▶ [Selected extract]:
****

2017年6月24日 星期六

Device Interfaces in Tensorflow

Tensorflow just got overwhelming over the developer world in recent years. It enables a developer, even a newbie in the machine learning world, to build a neural network in just couple of minutes. Also, it is designed to run on various of devices and platforms, like CPU, GPU, and distributed system. In this article we're going to focus on the latter feature, to see how Tensorflow interacts with different hardware to perform those heavy computations.

Scenario

We want to find out the way to add new devices into Tensorflow in order to execute kernels on top of them.

In the ideal world, every kernel implementation is independent to the underlying device. That is, one can execute a kernel on various of devices without, or with minimum modification on the kernel code. Such that if we want to use an alternative device, say FPGA, to power the computations, all we need to do is implementing some sort of device interface(maybe a C++ class?), rather than rewriting all of the kernels. Kernels would leverage the device interface to perform critical, and more primitive(in comparison with the ML algorithm on top of that) calculations. For example, matrix multiplications.

****

▶ [Work order A]: List every kind of hardware or system that the article on device interfaces in Tensorflow gives as an example of a device, platform or alternative device.
▶ [Work order B]: Going by the article on device interfaces in Tensorflow, explain why, in the ideal world, using an alternative device would not require rewriting all of the kernels.

▶ [The data]:

****

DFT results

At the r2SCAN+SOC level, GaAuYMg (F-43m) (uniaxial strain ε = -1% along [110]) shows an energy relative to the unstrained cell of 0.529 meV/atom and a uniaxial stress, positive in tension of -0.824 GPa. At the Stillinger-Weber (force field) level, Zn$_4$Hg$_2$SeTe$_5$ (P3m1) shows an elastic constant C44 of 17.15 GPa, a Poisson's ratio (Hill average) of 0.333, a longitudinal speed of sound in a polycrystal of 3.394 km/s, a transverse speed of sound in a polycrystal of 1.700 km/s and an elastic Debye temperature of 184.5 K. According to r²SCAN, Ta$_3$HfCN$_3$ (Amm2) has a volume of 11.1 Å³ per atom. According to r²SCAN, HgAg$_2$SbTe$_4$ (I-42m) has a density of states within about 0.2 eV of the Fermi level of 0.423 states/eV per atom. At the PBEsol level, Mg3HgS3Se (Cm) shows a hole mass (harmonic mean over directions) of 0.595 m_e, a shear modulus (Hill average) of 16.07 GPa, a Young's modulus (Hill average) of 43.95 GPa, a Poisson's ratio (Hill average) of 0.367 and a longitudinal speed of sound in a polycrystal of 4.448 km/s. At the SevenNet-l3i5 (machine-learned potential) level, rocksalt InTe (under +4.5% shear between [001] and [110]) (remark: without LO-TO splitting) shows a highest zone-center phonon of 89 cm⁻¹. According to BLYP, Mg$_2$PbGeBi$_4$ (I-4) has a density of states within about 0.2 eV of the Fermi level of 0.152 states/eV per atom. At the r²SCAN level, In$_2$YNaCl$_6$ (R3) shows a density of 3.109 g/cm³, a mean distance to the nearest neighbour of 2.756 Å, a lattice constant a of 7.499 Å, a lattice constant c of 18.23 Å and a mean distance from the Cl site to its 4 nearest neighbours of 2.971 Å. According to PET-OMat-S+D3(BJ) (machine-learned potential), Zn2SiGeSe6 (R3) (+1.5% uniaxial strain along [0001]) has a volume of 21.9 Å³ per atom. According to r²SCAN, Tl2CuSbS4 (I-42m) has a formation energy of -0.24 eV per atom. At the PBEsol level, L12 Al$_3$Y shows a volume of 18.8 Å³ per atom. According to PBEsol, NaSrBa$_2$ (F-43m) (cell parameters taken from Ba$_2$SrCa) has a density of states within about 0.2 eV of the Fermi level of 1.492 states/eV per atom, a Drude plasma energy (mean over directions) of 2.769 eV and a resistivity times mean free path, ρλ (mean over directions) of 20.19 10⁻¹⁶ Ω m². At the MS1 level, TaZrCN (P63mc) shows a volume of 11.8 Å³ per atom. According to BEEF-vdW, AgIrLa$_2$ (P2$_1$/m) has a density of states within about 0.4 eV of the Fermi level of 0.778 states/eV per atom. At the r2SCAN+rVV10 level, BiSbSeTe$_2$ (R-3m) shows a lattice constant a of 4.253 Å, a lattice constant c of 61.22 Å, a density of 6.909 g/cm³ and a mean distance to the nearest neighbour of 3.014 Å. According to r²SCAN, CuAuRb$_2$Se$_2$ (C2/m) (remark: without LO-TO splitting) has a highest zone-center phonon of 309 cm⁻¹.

****

▶ [Task response A]:
- CPU
- GPU
- Distributed system
- FPGA

▶ [Task response B]: In the ideal world, every kernel implementation is independent of the underlying device, so a kernel can run on various devices with little or no change to its code. Only some sort of device interface would have to be implemented, and kernels would use it to perform critical, more primitive calculations.